Wright’s most ambitious and best movie” — GS

Delivers a movie-going experience so giddy and thrilling that at times it feels like a wholly new kind of cinema” — NW

The Beguiled (dir. Sofia Coppola)

The notion that these southern belles are in any way the ‘weaker sex’ is quietly and efficiently dispelled” — LB

Tips into turgidity, failing to turn intensity into urgency” — NW

You can almost feel Coppola dithering between letting loose with the Southern Gothic madness or clamping down on it” — CK

Rich in period atmosphere with an authentic feel of the confusion of the civil war” — GS

One of Coppola’s finest and most captivating efforts to date” — AP

The Big Sick (dir. Michael Showalter)

The movie is very nearly stolen by Hunter and Romano, who deliver their best performances in years as Emily’s parents Beth and Terry” — PH

The Big Sick is not only necessary, it’s downright revolutionary” — BH, with an awesome feature on the film

Epic for a romcom” — KG, with a CBC Radio review

This is a comedy fuelled by honesty and specificity” — RS, with a must-read cover story

Pleasantly funny from start to end” — GS

Not your typical boy-meets-girl story, but that’s kind of the point” — CK
Every ounce of good will and praise being showered upon it is well deserved” — AP<

Despicable Me 3 (dirs. Pierre Coffin, Kyle Balda, Eric Guillon)

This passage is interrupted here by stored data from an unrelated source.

First-principles data

Q: What does DFT-LDA give for PtAgCuAl intermetallic (#47) ((001)-plane biaxial strain: +2%)?
A: The average volume per atom is 14.1 Å3/atom.

Q: What does SevenNet-0 (machine-learned potential) give for ScInSi2O7 (#5)?
A: The average volume per atom is 12.1 Å3/atom.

formula; space group; case; experiment; method; remark; electron affinity χ [eV]
Ba2Cu2Cd2S5; C2/m; (100) surface, 6.6 Å film; -; BEEF-vdW; -; 2.86
ordered AlP0.6Sb0.4; Imm2; (100) face, 8.1-Å-thick slab; -; HISS; -; 4.04
SrCu2Se2; P-3m1; (11-20) face, 4.1-Å-thick slab; -; N12; -; 2.37
Ag2S; P212121; (001) face, 10.6-Å-thick slab; Ag2S (P21/c): electron affinity 3.66 eV; HSE06; -; 5.10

Clutching at air rather than fresh ideas, Despicable Me 3 further dilutes the delightfully droll villainy” — PH

Sometimes it doesn’t take much to please me. Despicable Me 3 isn’t much, but it did please me

Kids will love this” — GS

I mean, I could take more, if they’d only try to do less” — LL

There are plenty of self-deprecating winks, suggesting that the creative team are as mystified by Despicable Me’s appeal as the parents are” — RS

The House (dir. Andrew Jay Cohen)

Was there even a script when filming started? How did things get this bad? Am I in hell? The shoddy existence of The House raises more existential questions than the current revival of Twin Peaks, but none of these questions are worth answering” — AP

In The Name Of All Canadians (dirs. Ariel Nasr & Aisha Jamal, Patrick Reed & Andréa Schmidt, Karen Chapman, Khoa Lê, Jérémie Wookey & Annick Marion, Vivian Belik & Jennifer Bowen-Allen)

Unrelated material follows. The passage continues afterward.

Compound, System, Method, Remark, Result
MoOCl4(ads) → MoCl4(ads) + O(ads) on Mo(110) at a Si precoverage of 10.7 nm⁻², 1.12 nm² cell, rev-vdW-DF2, this method missed its lab check on clean surfaces' barriers, "saddle-point energy with respect to the gaseous reactant -2.03 eV; ΔΔE_TS (covered − clean, each vs. gas phase) 3.88 eV"
reaction RuCp2* → Ru(Cp)* + (Cp)* on Ru(0001) precovered with 10.1 O per nm², 1.59 nm² cell, RPBE//rev-vdW-DF2, DFT didn't follow the whole path, saddle-point energy with respect to the gaseous reactant 2.80 eV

Not every piece … [is strong], but Lessons Injustice makes the whole thing worth it“— NW

Boasts vital, thoughtful documents pertaining to this country’s sometimes troubled and contradictory sense of history and justice” — AP, with an exclusive interview with Hot Docs ED Brett Henrie on their first commissioned anthology

Both engaging and difficult to watch, its directors never coming to any pat thesis on what, exactly, Canada is today” — BH

Manifesto (dir. Julian Rosefeldt)

The film offers the breathtaking sight of watching Blanchett delivering famous statements on art, politics and life in intriguing, sometimes jarring new settings” — NW

That rare film that one has to work to earn the pleasure, but it will be one definitely unforgotten” — GS

It’s ambiguity as art, and a gimmick that comes off as a tad classist and superior” — JS

It’s unsurprising that Manifesto began its life as a multi-part art installation, and the material is better suited for such a location” — AP

Nowhere to Hide (dir. Zaradasht Ahmed)

An immersive look at life in Iraq after the U.S. pulled out” — RS

A very disturbing yet true picture of the sufferings of the Iraqi people” — GS

A resonating work about everyday survival under unliveable conditions” — AP

Radio Dreams (dir. Babak Jalali)

Well worth tuning in for” — CK

This is a comedy of gentle chaos; you just sort of coast along with it, smiling and occasionally chuckling” — NW

A mostly likeable disappointment with some poignant insights when it needs to have them the most” — AP

Reset (dir. Chang)

Mashes together a bunch of familiar tropes and ideas to create something fresh and entertaining for those capable of suspending their disbelief and knowledge of physics for a bit” — AP

Army of Shadows: The Films of Jean-Pierre Melville

No filmmaker has made a life of crime look as cool, confident, and stylish as French legend Jean-Pierre Melville” — AP
Selected capsule reviews — GS

Reviews and features by: Norman Wilner (NW), Andrew Parker (AP), Gilbert Seah (GS), Barry Hertz (BH), Chris Knight (CK), Liam Lacey (LL), Radheyan Simonpillai (RS), Jim Slotek (JS), Karen Gordon (KG), Peter Howell (PH), and Liz Braun (LB)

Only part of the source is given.